═══ Excerpt provided ═══
Insofar as indemnification for liabilities arising under the Securities Act may be permitted to directors, officers and controlling persons of the Registrant pursuant to the foregoing provisions, or otherwise, we have been advised that in the opinion of the Commission such indemnification is against public policy and is, therefore, unenforceable.
 
Item 7. Exemption from Registration Claimed.
 
Not applicable.
 
Item 8. Exhibits.

No.
 
Description of Exhibit
     
 
Opinion of Tarter Krinsky & Drogin LLP
     
 
Consulting Agreement with Amanda Schuon
     
 
Consent of Independent Registered Public Accounting Firm
     
23.2
 
Consent of Tarter Krinsky & Drogin LLP (included in Exhibit 5)
     
 
Powers of Attorney
 
Item 9. Undertakings.
═══
▸ Work task:
List every exhibit description in the excerpt above, in the order given.
═══ The data ═══
74.47, "Molière": 101.7}, {"distance_Å": 1.1, "r²SCAN": 42.1, "LDA": 40.44, "PBE0": 42.15, "ωB97M-V": 42.58, "Hartree–Fock": 44.16, "MP2": 42.08, "CCSD(T)": 42.45, "ZBL": 44.1, "Kr–C": 51.73, "Molière": 71.13}, {"distance_Å": 1.2, "r²SCAN": 27.72, "LDA": 26.33, "PBE0": 27.85, "ωB97M-V": 28.16, "Hartree–Fock": 29.66, "MP2": 27.8, "CCSD(T)": 28.07, "ZBL": 30.95, "Kr–C": 36.47, "Molière": 50.19}, {"distance_Å": 1.3, "r²SCAN": 18.67, "LDA": 17.42, "PBE0": 18.91, "ωB97M-V": 19.1, "Hartree–Fock": 20.64, "MP2": 18.96, "CCSD(T)": 19.12, "ZBL": 22.05, "Kr–C": 26.03, "Molière": 35.66}, {"distance_Å": 1.4, "r²SCAN": 12.79, "LDA": 11.7, "PBE0": 13.13, "ωB97M-V": 13.29, "Hartree–Fock": 14.96, "MP2": 13.01, "CCSD(T)": 13.44, "ZBL": 15.93, "Kr–C": 18.76, "Molière": 25.49}, {"distance_Å": 1.5, "r²SCAN": 8.844, "LDA": 7.952, "PBE0": 9.206, "ωB97M-V": 9.389, "Hartree–Fock": 11.2, "MP2": 9.081, "CCSD(T)": 9.524, "ZBL": 11.64, "Kr–C": 13.63, "Molière": 18.31}, {"distance_Å": 1.6, "r²SCAN": 6.179, "LDA": 5.41, "PBE0": 6.538, "ωB97M-V": 6.724, "Hartree–Fock": 8.35, "MP2": 6.473, "CCSD(T)": 6.884, "ZBL": 8.612, "Kr–C": 9.965, "Molière": 13.21}, {"distance_Å": 1.8, "r²SCAN": 3.011, "LDA": 2.359, "PBE0": 3.35, "ωB97M-V": 3.558, "Hartree–Fock": 4.8, "MP2": 3.452, "CCSD(T)": 3.743, "ZBL": 4.86, "Kr–C": 5.413, "Molière": 6.96}, {"distance_Å": 2.0, "r²SCAN": 1.385, "LDA": 0.764, "PBE0": 1.585, "ωB97M-V": 1.73, "Hartree–Fock": 2.862, "MP2": 1.575, "CCSD(T)": 1.77, "ZBL": 2.846, "Kr–C": 2.987, "Molière": 3.712}, {"distance_Å": 2.2, "r²SCAN": 0.37, "LDA": -0.067, "PBE0": 0.472, "ωB97M-V": 0.664, "Hartree–Fock": 1.751, "MP2": 0.511, "CCSD(T)": 0.701, "ZBL": 1.72, "Kr–C": 1.669, "Molière": 2.0}, {"distance_Å": 2.4, "r²SCAN": -0.224, "LDA": -0.558, "PBE0": -0.111, "ωB97M-V": 0.125, "Hartree–Fock": 1.103, "MP2": -0.015, "CCSD(T)": 0.163, "ZBL": 1.067, "Kr–C": 0.941, "Molière": 1.086}, {"distance_Å": 2.6, "r²SCAN": -0.498, "LDA": -0.762, "PBE0": -0.379, "ωB97M-V": -0.109, "Hartree–Fock": 0.735, "MP2": -0.242, "CCSD(T)": -0.061, "ZBL": 0.676, "Kr–C": 0.534, "Molière": 0.594}], "closest_approach": {"about": "The turning point of a head-on collision with that energy in the centre-of-mass frame, by interpolating each method's energies.", "values": [{"energy_eV": 1, "distance_Å": {"r²SCAN": 2.065, "LDA": 1.961, "PBE0": 2.091, "ωB97M-V": 2.122, "Hartree–Fock": 2.446, "MP2": 2.092, "CCSD(T)": 2.13, "ZBL": 2.428, "Kr–C": 2.379, "Molière": 2.427}, "formulas'_errors_in_%_of_r²SCAN's_distance": {"ZBL": 17.6, "Kr–C": 15.2, "Molière": 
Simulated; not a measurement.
{"material": "Fm-3m Co₂FeAl(100) on Cmcm AgCuS(010)", "family": "metals on semiconductors and insulators", "design": {"substrate": "AgCuS", "film": "Co2FeAl", "fit": 1}, "method": "One abrupt interface between two stoichiometric slabs in vacuum, at 0 K, with the film strained to the substrate. Indices are on the axes of each space group's standard setting. Each crystal was relaxed beforehand in r²SCAN+rVV10 in VASP. The learned potential PET-MAD ranked its faces and endings, and with D3 chose the arrangement, and but for magnetic metals and some other magnets set the film's thinning and inner displacements and each slab's far face, which DFT holds as they are. r²SCAN+rVV10 in our DFT code (PAW, 480 eV, dipole correction) relaxed up to 6 Å on each side of the interface, and the same atoms of each slab alone, for up to three pairs of endings. The values are those of the pair with the highest work of separation less the cost of its two cuts, which is the potential's less what the bare slabs gain in DFT. Band edges are those of the unstrained bulk crystals in HSE06, plus any spin–orbit shift from r²SCAN in VASP, lined up by the atoms' potentials in each slab's middle, and followed to the interface along any field there.", "check_against_measurements": {"summary": "The barriers were compared with published measurements on 249 pairs, whatever face was measured and with a pair's two barriers related by its measured gap, and were 0.45 eV off for electrons and 0.53 for holes (root mean square), with the largest misses on wide gaps. Their differences between two substrates under one metal beat predicting none, though for electrons only narrowly without the gaps of over 5 eV, but those between two metals on one substrate didn't: they were 0.44 eV off against 0.38, though 70% of those measured at 0.2 eV or more had the right sign. The works were compared with those of 62 pairs, mostly from liquid drops on ceramics or glass and then raised by 28% (the median by which the solid metals' calculated surface energies exceed their liquids' measured surface tensions), and were 0.76 J/m² too high on average, most of all on nitrides, SiC and diamond, and their differences were worse than predicting none (1.04 against 0.54 J/m²). The dipole is unchecked. Where two metals' barriers were calculated to differ by 0.65 eV or more, the measured difference was typically a third of that, so a ranking of metals is the calculation's, and may not hold in real contacts. The 25 electron barriers that were calculated at 0.6 eV or less, with 1.5 eV or more for holes, were 0.5 eV too low on average. About a fifth of the library was added after this comparison: most of its magnets, ordered alloys and semimetals, every crystal of over 24 atoms, and those with Pr, Nd or a noble gas. Eleven electron barriers with those metals, seven of them Cr's, were then 0.77 eV off, or 0.43 without Cr on BN, which was 2.2 eV too low. Three more were stopped unfinished.", "properties": {"electron barrier": {"bar": "missed, with an error in a change of substrate of 0.63 eV, against a bar of 0.40 and 1.31 for predicting no change", "least_change_taken_as_resolved": "0.65 eV"}, "hole barrier": {"bar": "missed, with an error in a change of substrate of 0.80 eV, against a bar of 0.40 and 1.71 for predicting no change", "least_change_taken_as_resolved": "0.8 eV"}}, "failed": {"a barrier's change between two metals on one substrate": "an error of 0.44 eV, against a bar of 0.40 and 0.38 for predicting no change", "work of separation": "an error in a change of 1.04 J/m², against a bar of 0.45 and 0.54 for predicting no change"}}, "known_limit": "Against measurements of liquid metals on crystals with a gap, this method's works of separation did worse than predicting no change. They are those of ideal, clean faces, and can be many times the measured ones, above all on diamond, SiC and nitrides.", "warnings": ["Nothing tests how far the two crystals would react in time, or whether this interface could be grown. Other faces, endings or oxygen contents can give very different values."], "caution": "Some of these results are doubtful; see the notes after them.", "substrate": {"formula": "AgCuS", "space_group": "Cmcm", "lattice_lengths_A": [3.934, 6.718, 8.112], "face": "(010)", "cells_in_the_ending": 1, "outer_planes_before_relaxing": "S, Ag₂Cu at 1.3 Å, Cu at 1.6 Å, S at 2.7 Å", "on_the_relaxed_bare_face": "each element's outermost atom lies at a depth of 0.0 Å for S, 1.0 Å for Cu and 1.4 Å for Ag", "hse06_gap_eV": 1.13, "r2scan_rvv10_gap_without_spin_orbit_coupling_eV": 0.47, "spin_orbit_coupling_included": true, "bare_ionisation_energy_eV": 5.72, "bare_electron_affinity_eV": 4.59}, "film": {"formula": "Co2FeAl", "space_group": "Fm-3m", "lattice_lengths_A": [5.644, 5.644, 5.644], "face": "(100)", "cells_in_the_ending": 1, "outer_planes_before_relaxing": "Co₂, FeAl at 1.4 Å, Co₂ at 2.8 Å", "on_the_relaxed_bare_face": "each element's outermost atom lies at a depth of 0.0 Å for Co, 1.5 Å for Al and 1.5 Å for Fe", "note": "The lattice lengths are the unstrained crystal's, and the bare levels the strained film's.", "bare_work_function_eV": 4.2}, "fit": "2 cells of Co₂FeAl(100) on 1 of AgCuS(010), with [011] along [100], in 31.9 Å² and 82 atoms; the film is strained by +1.6% and −1.4% in the plane and −0.1% along its normal", "values": {"electron_barrier_eV": 0.38, "hole_barrier_eV": 0.75, "work_of_separation_J_per_m2": 2.95, "shortest_distance_across_A": 2.2, "interface_dipole_eV": -0.77}, "standard_errors": {}, "definitions": {"electron_barrier_eV": "The substrate's conduction edge less the Fermi level.", "hole_barrier_eV": "The Fermi level less the substrate's valence edge.", "work_of_separation_J_per_m2": "The energy to part the interface into two relaxed slabs, with the film still strained.", "shortest_distance_across_A": "The shortest distance between an atom of the substrate and one of the film.", "interface_dipole_eV": "How far joining raises the film's levels against the substrate's, from where a common vacuum level puts them."}, "search": ["the learned potential PET-MAD, with D3's dispersion, relaxed 32 placings of 2 pairs of endings, and has a work of separation of 3.03 J/m² for this one", "AgCuS ends, before relaxing and in one cell of its face, in S, Ag₂Cu at 1.3 Å, Cu at 1.6 Å, S at 2.7 Å", "Co₂FeAl ends, before relaxing and in one cell of its face, in Co₂, FeAl at 1.4 Å, Co₂ at 2.8 Å", "the potential has no spin, and was given Ni in place of Co and Cr in place of Fe", "in the search, ferromagnetic Co₂FeAl kept its bulk's structure throughout"], "other_endings": ["in the same DFT with Co₂FeAl ending in FeAl, Co₂ at 1.4 Å, FeAl at 2.8 Å, which ranks 1.14 J/m² behind: electron barrier 0.31 eV, hole barrier 0.81 eV, dipole −0.87 eV and work of separation 1.80 J/m², with a bare work function of 4.04 eV for Co₂FeAl and Fe–S nearest across (its joined cell's furthest atom, of Ag, moved 1.97 Å; less sure, for a rearranged joined cell and the start of a reaction or of mixing)"], "bonding": "shortest distance across 2.20 Å (Co–S, the film's atom first); contacts within 1.17 times their covalent radii and 0.7 Å of both atoms' shortest: Co–S 12.5 per nm² at 2.20–2.30 Å, Co–Cu 25.1 per nm² at 2.46–2.63 Å, Fe–S 3.1 per nm² at 2.52 Å, Co–Ag 12.5 per nm² at 2.66–2.79 Å, Al–Cu 3.1 per nm² at 2.89 Å, Fe–Ag 3.1 per nm² at 3.17 Å", "structure": {"cell_A": [[3.934, 0.0, 0.0], [0.0, 8.112, 0.0], [0.0, 0.0, 50.4]], "symbols": "S Cu Ag Ag Cu S S Cu Ag Ag Cu S S Cu Ag Ag Cu S S Cu Ag Ag Cu S S Cu Ag Ag Cu S S Cu Ag Ag Cu S S Cu Ag Ag Cu S Fe Al Co Co Fe Al Co Co Fe Al Co Co Fe Al Co Co Fe Al Co Co Fe Al Co Co Fe Al Co Co Fe Al Co Co Fe Al Co Co Fe Al Co Co", "substrate_atoms": 42, "positions_from_the_learned_potential_A": [[0.01, 6.08, 7.1], [1.98, 6.08, 8.16], [0.01, 4.11, 8.53], [0.01, 8.04, 8.53], [1.97, 2.01, 9.06], [0.0, 2.03, 9.81], [1.97, 6.08, 10.51], [0.01, 6.08, 11.59], [1.97, 4.08, 11.91], [1.97, 8.08, 11.92], [3.93, 2.02, 12.13], [1.97, 2.03, 13.23], [3.93, 6.08, 13.86], [1.97, 6.08, 14.95], [0.0, 4.06, 15.23], [0.0, 0.0, 15.23], [1.97, 2.03, 15.5], [0.0, 2.03, 16.59], [1.97, 6.08, 17.22], [0.0, 6.08, 18.31], [1.97, 4.06, 18.58], [1.97, 0.0, 18.58], [0.0, 2.03, 18.86], [1.97, 2.03, 19.95], [0.0, 6.08, 20.58], [1.97, 6.08, 21.67], [0.0, 4.06, 21.94], [0.0, 0.0, 21.94], [1.97, 2.03, 22.22], [0.0, 2.03, 23.3], [1.97, 6.08, 23.94], [3.9, 5.96, 24.99], [1.73, 3.7, 24.53], [2.06, 7.89, 25.76], [3.72, 2.01, 25.65], [1.76, 2.0, 26.8], [0.57, 6.15, 27.19], [1.74, 5.88, 29.09], [2.76, 4.35, 27.04], [3.63, 7.85, 28.84], [1.69, 1.6, 29.04], [3.66, 3.71, 29.59], [3.66, 3.75, 43.3], [1.69, 5.78, 43.3], [1.69, 3.75, 41.89], [3.66, 5.78, 41.89], [1.69, 5.78, 40.48], [3.66, 3.75, 40.48], [3.66, 5.78, 39.07], [1.69, 3.75, 39.07], [3.66, 3.75, 37.66], [1.69, 5.78, 37.66], [1.69, 3.75, 36.25], [3.66, 5.78, 36.25], [1.69, 5.78, 34.84], [3.66, 3.75, 34.84], [3.66, 5.78, 33.43], [1.69, 3.75, 33.43], [3.66, 3.75, 32.02], [1.69, 5.78, 32.02], [1.69, 3.75, 30.61], [3.66, 5.78, 30.61], [3.66, 7.81, 43.3], [1.69, 1.72, 43.3], [1.69, 7.81, 41.89], [3.66, 1.72, 41.89], [1.69, 1.72, 40.48], [3.66, 7.81, 40.48], [3.66, 1.72, 39.07], [1.69, 7.81, 39.07], [3.66, 7.81, 37.66], [1.69, 1.72, 37.66], [1.69, 7.81, 36.25], [3.66, 1.72, 36.25], [1.69, 1.72, 34.84], [3.66, 7.81, 34.84], [3.66, 1.72, 33.43], [1.69, 7.81, 33.43], [3.66, 7.81, 32.02], [1.69, 1.72, 32.02], [1.69, 7.81, 30.61], [3.66, 1.72, 30.61]], "relaxed_positions_A": [[0.01, 6.08, 7.1], [1.98, 6.08, 8.16], [0.01, 4.11, 8.53], [0.01, 8.04, 8.53], [1.97, 2.01, 9.06], [0.0, 2.03, 9.81], [1.97, 6.08, 10.51], [0.01, 6.08, 11.59], [1.97, 4.08, 11.91], [1.97, 8.08, 11.92], [3.93, 2.02, 12.13], [1.97, 2.03, 13.23], [3.93, 6.08, 13.86], [1.97, 6.08, 14.95], [0.0, 4.06, 15.23], [0.0, 0.0, 15.23], [1.97, 2.03, 15.5], [0.0, 2.03, 16.59], [1.97, 6.08, 17.22], [0.0, 6.08, 18.31], [1.97, 4.06, 18.58], [1.97, 0.0, 18.58], [0.0, 2.03, 18.86], [1.97, 2.03, 19.95], [0.0, 6.08, 20.58], [1.97, 6.08, 21.67], [0.0, 4.06, 21.94], [0.0, 0.0, 21.94], [1.97, 2.03, 22.22], [0.0, 2.03, 23.3], [1.97, 6.08, 23.94], [3.89, 5.94, 25.01], [1.72, 3.71, 24.56], [2.13, 7.86, 25.83], [3.69, 2.02, 25.66], [1.74, 2.0, 26.76], [0.63, 6.15, 27.19], [1.71, 5.89, 29.12], [2.79, 4.33, 27.06], [3.6, 7.84, 28.8], [1.67, 1.6, 29.03], [3.66, 3.67, 29.56], [3.64, 3.74, 43.3], [1.68, 5.77, 43.3], [1.68, 3.74, 41.89], [3.64, 5.77, 41.89], [1.68, 5.77, 40.49], [3.64, 3.74, 40.49], [3.64, 5.77, 39.08], [1.68, 3.74, 39.08], [3.64, 3.74, 37.67], [1.68, 5.77, 37.67], [1.68, 3.74, 36.26], [3.64, 5.77, 36.26], [1.68, 5.78, 34.84], [3.64, 3.74, 34.86], [3.65, 5.77, 33.43], [1.68, 3.74, 33.43], [3.64, 3.74, 32.07], [1.69, 5.77, 32.01], [1.68, 3.75, 30.55], [3.66, 5.72, 30.61], [3.64, 7.8, 43.3], [1.68, 1.72, 43.3], [1.68, 7.8, 41.89], [3.64, 1.72, 41.89], [1.68, 1.72, 40.49], [3.64, 7.8, 40.49], [3.64, 1.72, 39.08], [1.68, 7.8, 39.08], [3.64, 7.8, 37.67], [1.68, 1.72, 37.67], [1.68, 7.8, 36.26], [3.64, 1.72, 36.26], [1.67, 1.71, 34.84], [3.64, 7.8, 34.84], [3.64, 1.71, 33.43], [1.67, 7.8, 33.42], [3.64, 7.79, 31.98], [1.66, 1.72, 32.02], [1.66, 7.84, 30.63], [3.62, 1.71, 30.6]], "largest_force_eV_per_A": 0.073}, "notes_on_the_results": {"warnings": ["The joined cell has rearranged, moving an atom of Ag in AgCuS by 2.0 Å, and another search could end elsewhere.", "The crystals have begun to react or mix, and the values include that. These atoms have lost at least half of their shortest bonds to their own crystal, and are bonded to the other: 1 Cu of AgCuS (from S to Co), 1 Ag of AgCuS (from S to Co) and 1 S of AgCuS (from Cu to Co)."]}, "run_times": ["structure search with the learned potential PET-MAD and D3 (82 atoms): 198 s on 16 vCPUs (Intel Xeon).", "r²SCAN+rVV10 potentials and edges of a bulk crystal in our DFT code (6 atoms): 9 s on 16 vCPUs (AMD EPYC).", "HSE06 band edges of a bulk crystal in our DFT code (6 atoms): 13 s on 16 vCPUs (AMD EPYC).", "r²SCAN+rVV10 relaxation of a slab in our DFT code, 5 runs (40 to 82 atoms): 108 to 1,830 s each on 16 vCPUs (AMD EPYC, Intel Xeon).", "r²SCAN+rVV10 single point of a slab in our DFT code, 5 runs (40 to 82 atoms): 40 to 670 s each on 16 vCPUs (AMD EPYC, Intel Xeon)."]}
═══
▸ Answer:
Opinion of Tarter Krinsky & Drogin LLP
Consulting Agreement with Amanda Schuon
Consent of Independent Registered Public Accounting Firm
Consent of Tarter Krinsky & Drogin LLP (included in Exhibit 5)
Powers of Attorney